Southgate pauses. He has cast his vote, although he will not say for whom, which is understandable. But it does not sound as if it was definitely for Guardiola. “I don’t think it’s as straightforward [as that],” he says. “Unfortunately, we have to vote too early. It’s probably the same for you [football writers]. We had to vote a few weeks ago. Of course, if Pep wins two, three trophies then …
“But also I don’t think we should underestimate what [Roberto] De Zerbi has done. Mikel [Arteta] has had a great season, Eddie [Howe] has had a great season. Thomas Frank on points for pounds has got to be close to the best season. Unai [Emery] going in at Villa has done an exceptional job.
“I’m not sure I ever sit there on the night and think I’ve voted [correctly] … I’ve normally changed my mind by the time we sit down for dinner. Lots of people at both ends of the table have had exceptional seasons.”
Howe ought to be in the running to succeed Southgate – he has led Newcastle back into the Champions League – and certainly if the Football Association wanted another Englishman, although it is not a prerequisite, that would map out the succession.
Steve Cooper, who has done well to keep Nottingham Forest in the Premier League, is Welsh but he knows the FA from the inside, having managed the England Under-16s and 17s. He made it to three finals with the latter, one of them bringing glory at the Under-17 World Cup in 2017.
Southgate, who was promoted from the England Under-21s job in 2016, is interesting when he discusses the rise of Gary O’Neil at Bournemouth. Thrust into the position last August, his first as a manager, O’Neil has guided the club to top-flight safety.
“Gary is not one I’ve spoken about before but I signed him at Middlesbrough and had him for a couple of years as a player,” Southgate says. “In an understated way, he’s done a really good job in quite complicated circumstances at the start. He was always a player who I thought had that mindset to be a coach.
“His first season as a manager has reminded me a little bit of my first couple of years at Middlesbrough, where you’re right in the fire. You’re in the relegation battle but you get there. The other two [Howe and Cooper] are more obvious with what they have done, but Gary is probably one that has gone a bit under the radar.”
Back to awards. And back to the Guardiola-inspired theme of remorselessness, the quest for new ways and motivational means. It is a curiosity that Southgate’s captain, Harry Kane, has never been named as the Professional Footballers’ Association’s or Football Writers’ player of the season.

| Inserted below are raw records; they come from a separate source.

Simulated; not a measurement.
{"formula": "Sr2CaAl2P4", "space_group": "C2/m", "property": "Bader charges", "method": {"name": "r²SCAN, with Bader's analysis of the density", "program": "our DFT code", "known_error": "In our tests on over 100 crystals, our DFT code's and VASP's mean charges of an element differed by 0.01 e in the median, and by about 0.3 e at most, in perchlorates, where our DFT code's match a calculation with all the electrons."}, "notes": ["Sites are numbered by element in the order of the structure's list, and are given only where an element's atoms differ by 0.05 e or more.", "A Bader charge is not an oxidation state: in a salt it's usually smaller, and in an alloy it also counts how the atoms share the space.", "Our own script averages the atoms' charges, and gives any maximum of the density on a bond between two like atoms of a non-metal or metalloid to those atoms."], "values": {"mean_charges_e": {"Sr": 1.46, "Ca": 1.42, "Al": 2.12, "P": -2.14}, "charges_of_unlike_sites_e": {"P1": -2.24, "P2": -2.05}, "mean_basin_volumes_Å3": {"Sr": 20.2, "Ca": 13.2, "Al": 6.5, "P": 35.9}}, "structure": {"cell": {"a": 15.344, "b": 3.957, "c": 7.379, "beta": 110.17}, "sites": [["Sr", "4i", 0.1214, 0, 0.5407], ["Ca", "2a", 0, 0, 0], ["Al", "4i", 0.3286, 0, 0.0207], ["P", "4i", 0.2135, 0, 0.1871], ["P", "4i", 0.4729, 0, 0.2561]], "relaxed_in": "r²SCAN", "starting_structure": "a calculated one from the Alexandria database"}, "ground_state": {"method": "r²SCAN", "program": "our DFT code", "energy_above_hull_meV_per_atom": 49, "magnetic_order": "none"}, "notes_on_the_results": {"notes": ["The remaining notes are on the crystal's structure and ground state.", "At its size, the gap in r²SCAN is typically 20 to 40% too narrow, by our tests, and can be under half the real one."]}, "run_times": {"this_property": ["Our DFT code, r²SCAN single point with Bader charges (9 atoms, 200 k-points): 19 s on 4 vCPUs (AMD EPYC)."]}}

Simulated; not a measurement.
{"material": "amorphous Co₄₂Fe₂₇Ta₁₈Ni₁₃", "nominal_atomic_percent": {"Co": 42.0, "Fe": 27.0, "Ni": 13.0, "Ta": 18.0}, "how_its_cells_were_made": "The learned potential PET-OMat-S 1.0 cooled 4 melts of about 100 atoms (starting temperature 1900 to 2000 K) at 15 to 47 K/ps, with its pressure corrected to DFT's, to 45% of their starting temperature, and then to 300 K in a few ps. VASP, in r²SCAN at one k-point, with collinear spin from a ferromagnetic start, then relaxed each glass's atoms and volume at 0 K. So fast a quench leaves more disorder than a real glass has, and the composition may really crystallise or unmix.", "cell": "Number 1 of 4. One cell's values scatter about the glass's.", "atoms_in_the_cell": {"Co": 42, "Fe": 27, "Ni": 13, "Ta": 18}, "structure": {"method": "A learned potential's quench, relaxed in r²SCAN by VASP.", "cubic_cell_side_angstrom": 10.743, "positions_angstrom": {"Co": [[5.89, 7.6, 1.13], [9.14, 3.56, 1.5], [3.11, 5.04, 7.07], [8.03, 5.57, 5.54], [1.67, 5.04, 5.07], [9.41, 9.36, 2.09], [3.14, 1.71, 3.15], [10.52, 3.62, 8.43], [0.29, 4.22, 0.18], [9.57, 2.48, 3.75], [8.16, 7.86, 0.86], [8.27, 1.7, 8.78], [10.49, 8.2, 0.24], [6.48, 9.88, 5.74], [6.32, 4.78, 4.06], [9.55, 0.0, 4.23], [9.41, 5.89, 0.85], [0.89, 5.48, 7.24], [1.93, 9.4, 4.81], [0.04, 7.75, 7.23], [6.62, 6.31, 10.02], [6.43, 8.25, 7.68], [4.56, 0.38, 7.07], [0.08, 6.1, 9.38], [2.86, 5.23, 2.92], [3.44, 7.6, 1.71], [0.98, 8.83, 2.18], [4.51, 6.88, 7.39], [1.61, 3.07, 6.91], [3.19, 1.03, 0.64], [7.67, 3.07, 5.11], [6.32, 2.03, 7.27], [6.72, 10.51, 7.99], [1.46, 2.3, 9.88], [1.38, 2.91, 4.07], [4.35, 9.4, 8.68], [5.28, 3.01, 0.78], [7.54, 6.87, 3.0], [8.55, 7.85, 6.31], [2.84, 0.53, 9.07], [3.47, 3.45, 5.11], [4.49, 10.48, 4.46]], "Fe": [[4.66, 9.66, 0.52], [2.1, 4.67, 9.33], [0.84, 0.41, 3.32], [7.29, 0.35, 3.83], [1.66, 7.09, 3.65], [6.29, 3.47, 9.24], [0.37, 4.71, 2.82], [7.45, 2.25, 0.28], [0.5, 2.25, 1.78], [4.66, 5.03, 8.91], [7.09, 9.93, 1.3], [2.1, 7.32, 6.08], [5.06, 6.35, 2.9], [4.17, 8.93, 6.3], [2.36, 9.05, 10.57], [2.01, 7.37, 8.59], [8.78, 10.42, 10.16], [4.27, 5.27, 0.68], [8.83, 9.73, 7.83], [10.46, 8.62, 4.44], [3.95, 5.84, 5.0], [4.63, 3.68, 2.95], [3.91, 2.64, 7.51], [9.88, 2.14, 10.39], [8.73, 4.83, 3.45], [8.12, 3.61, 7.34], [5.74, 8.96, 3.04]], "Ni": [[7.11, 2.74, 2.8], [10.07, 7.03, 2.73], [8.05, 8.84, 4.13], [10.35, 6.35, 5.13], [2.16, 9.64, 7.41], [0.13, 1.49, 5.55], [3.84, 8.05, 4.16], [6.59, 8.96, 9.92], [0.27, 9.36, 8.95], [3.77, 2.93, 9.81], [10.71, 10.0, 6.33], [6.98, 5.9, 7.79], [9.35, 5.72, 7.46]], "Ta": [[5.41, 0.95, 2.12], [8.93, 0.99, 1.88], [8.58, 4.53, 9.69], [3.07, 9.96, 2.51], [8.44, 0.97, 6.22], [6.22, 7.27, 5.29], [2.55, 0.95, 5.72], [5.5, 0.9, 9.77], [10.16, 3.88, 5.73], [5.66, 4.4, 6.47], [1.47, 6.46, 0.83], [0.63, 0.04, 0.41], [8.74, 7.56, 9.11], [4.24, 7.35, 9.97], [0.17, 1.01, 8.14], [2.51, 3.5, 1.22], [5.4, 1.91, 4.96], [6.86, 4.92, 1.36]]}}, "density": {"method": "The volume that VASP's r²SCAN gave after the learned potential's quench.", "known_error": "Against 31 measured amorphous metals it was 3% high on average, and its root-mean-square error in a change was 9%.", "g_per_cm3": 10.7}}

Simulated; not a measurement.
{"formula": "Nb6Ru5Cu", "space_group": "Immm", "property": "electric field gradients and quadrupole couplings", "method": {"name": "r²SCAN", "program": "dft", "known_error": "In our tests on 74 crystals, 83 quadrupole couplings of various elements lay typically 10% from the measured ones, and within 25% four times in five, though small ones can be far off."}, "notes": ["The gradients are for atoms at rest. Vzz is the tensor's principal value of largest size. A coupling is the size of eQVzz/h, for the isotope's tabulated quadrupole moment Q (Stone, IAEA, INDC(NDS)-0833, 2021). A site's number counts its element's sites in the structure's order."], "caution": "Some of these results are doubtful; see the notes after them.", "structure": {"cell": {"a": 4.238, "b": 6.959, "c": 12.735}, "sites": [["Nb", "4g", 0, 0.2459, 0], ["Nb", "8l", 0, 0.2537, 0.3338], ["Ru", "2b", 0, 0.5, 0.5], ["Ru", "4i", 0, 0, 0.1719], ["Ru", "4j", 0.5, 0, 0.3421], ["Cu", "2c", 0.5, 0.5, 0]], "relaxed_in": "r²SCAN", "starting_structure": "a calculated one from the Alexandria database"}, "values": {"sites": {"Nb1": {"Vzz_1e21_V_per_m2": 0.61, "asymmetry": 0.02, "isotope": "93Nb", "quadrupole_coupling_size_MHz": 4.74, "highest_NQR_line_MHz": 0.79}, "Nb2": {"Vzz_1e21_V_per_m2": 1.63, "asymmetry": 0.24, "isotope": "93Nb", "quadrupole_coupling_size_MHz": 12.6, "highest_NQR_line_MHz": 2.09}, "Ru1": {"Vzz_1e21_V_per_m2": null}, "Ru2": {"Vzz_1e21_V_per_m2": 3.6, "asymmetry": 0.03, "isotope": "101Ru", "quadrupole_coupling_size_MHz": 40.1, "highest_NQR_line_MHz": 12.0}, "Ru3": {"Vzz_1e21_V_per_m2": 3.37, "asymmetry": 0.39, "isotope": "101Ru", "quadrupole_coupling_size_MHz": 37.5, "highest_NQR_line_MHz": 10.9}, "Cu": {"Vzz_1e21_V_per_m2": 1.73, "asymmetry": 0.14, "Vzz_axis": "along b", "isotope": "63Cu", "quadrupole_coupling_size_MHz": 9.19, "highest_NQR_line_MHz": 4.61}}}, "ground_state": {"method": "r²SCAN", "program": "dft", "energy_above_hull_meV_per_atom": 102, "magnetic_order": "none"}, "notes_on_the_results": {"notes": ["In 10²¹ V/m², Vzz comes out as +0.48 (asymmetry 0.94) at Ru1. That isn't given as a value, since it changes much with the k-points.", "By Löwdin's projections, Cu's d orbitals hold 9.63 electrons, and dxy + dx²−y² − (dxz + dyz)/2 − dz² is 0.00, with z along the axis of Vzz. These counts move charge from anions to cations, so they compare only between sites with like neighbours, and to about 0.03 electron. A positive imbalance makes Vzz more positive, but uneven p orbitals, which aren't counted, often outweigh it.", "At Nb1, Nb2, Ru2 and Ru3, a coarser mesh of k-points may change the gradient by up to a quarter, or by 0.04 × 10²¹ V/m² where it is small.", "Where the asymmetry is near 1, Vzz's sign and axis say little."]}, "run_times": {"this_property": ["r²SCAN single point with electric field gradients, 2 runs (12 atoms): 16 s (480 k-points) and 28 s (1,080 k-points) on 16 vCPUs (Intel Xeon).", "r²SCAN single point (12 atoms, 480 k-points): 13 s on 16 vCPUs (Intel Xeon).", "Together these used 15 vCPU-minutes."]}}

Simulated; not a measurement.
{"formula": "Ho2CuGe4O12", "space_group": "P-1", "property": "Bader charges", "method": {"name": "r²SCAN+U (U = 3 eV on Cu), with Bader's analysis of the density", "program": "our DFT code", "known_error": "In our tests on ten compounds of lanthanides with 4f in the core, our DFT code's charge on the lanthanide was 0.03 to 0.08 e higher than VASP's, and no other element's differed by more."}, "notes": ["Sites are numbered by element in the order of the structure's list, and are given only where an element's atoms differ by 0.05 e or more.", "A Bader charge is not an oxidation state: in a salt it's usually smaller, and in an alloy it also counts how the atoms share the space.", "Our own script averages the atoms' charges, and gives any maximum of the density on a bond between two like atoms of a non-metal or metalloid to those atoms.", "The remaining notes are on the crystal's structure and ground state.", "Ho is calculated as trivalent, with its 4f electrons held in the core, so their moment and levels are left out. Its PAW file is pslibrary's, regenerated with an added f projector that was set by agreement with VASP.", "In our tests on ten oxides and oxychlorides of divalent Cu, the gap in r²SCAN with a U missed measured ones by 0.4 eV on average, and was from 1.0 too narrow to 0.4 too wide.", "r²SCAN+U can choose the wrong magnetic order, or give one to a crystal that really has none."], "caution": "The crystal's structure or ground state is in some doubt; see the notes after the results.", "structure": {"cell": {"a": 4.923, "b": 7.163, "c": 7.877, "alpha": 66.5, "beta": 87.31, "gamma": 77.61}, "sites": [["Ho", "2i", 0.0469, 0.7686, 0.4535], ["Cu", "1a", 0, 0, 0], ["Ge", "2i", 0.4202, 0.3814, 0.7938], ["Ge", "2i", 0.4614, 0.1649, 0.2236], ["O", "2i", 0.218, 0.423, 0.6035], ["O", "2i", 0.2271, 0.065, 0.3896], ["O", "2i", 0.2476, 0.0094, 0.7962], ["O", "2i", 0.2526, 0.7733, 0.1939], ["O", "2i", 0.2667, 0.3003, 0.01], ["O", "2i", 0.4108, 0.6556, 0.7147]], "relaxed_in": "r²SCAN+U (U = 3 eV on Cu)", "starting_structure": "a measured one from the Crystallography Open Database"}, "values": {"mean_charges_e": {"Ho": 2.27, "Cu": 1.29, "Ge": 2.49, "O": -1.32}, "charges_of_unlike_sites_e": {"O1": -1.33, "O2": -1.35, "O3": -1.29, "O4": -1.3, "O5": -1.28, "O6": -1.34}, "mean_basin_volumes_Å3": {"Ho": 13.1, "Cu": 10.5, "Ge": 7.8, "O": 15.1}}, "ground_state": {"method": "r²SCAN+U", "program": "our DFT code", "energy_above_hull_meV_per_atom": 21, "magnetic_order_without_4f_moments": "ferromagnetic", "kind_of_order_is_decided_in_this_method": false}, "notes_on_the_results": {"notes": ["The remaining notes are on the crystal's structure and ground state.", "The magnetic order is undecided, since the lowest states are too close to rank with confidence.", "The gap depends on the order: in r²SCAN+U and on the same k-points, another state, with opposed spins and no net moment, has a gap that is 0.11 eV wider."]}, "run_times": {"this_property": ["Our DFT code, r²SCAN+U single point with Bader charges (19 atoms, 192 k-points, spin-polarised): 54 s on 16 vCPUs (AMD EPYC)."]}}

“Often the club have needed to win something that promotes the individual – not always; obviously if you’re a West Ham player …” Southgate said with a smile, referencing the writers’ choice of Scott Parker in 2010-11.
Kane has been excellent this season, scoring 30 times for Spurs, 28 of them in the league. He turns 30 in July and Southgate is convinced that Kane can thrive into his mid-30s because of his professionalism, similar to Teddy Sheringham, a striker who “wasn’t relying on speed to score goals or have an impact”.
From Southgate’s side, it is not Kane learning new things about his game, rather if he can develop his leadership. The same is true of Walker. “What else can we give them?” Southgate asks. “I think their ownership of things is an area we can push them on. Turn them into better players, whatever they might do with the rest of their lives, as well.”
Southgate has but a single wish for the next phase of his career – glory at the Euros in Germany – and, this time, it really does feel like the last dance. “We’ll have to go very, very well for that [him staying on for the next World Cup] to be a possibility in anyone’s eyes,” he says.
“That’s fair enough. My aim is to try to win the tournament and everything I do is geared around that, every conversation I have with the players. What will happen in the future … it isn’t at the forefront of my mind. But trying to win this European Championship is.”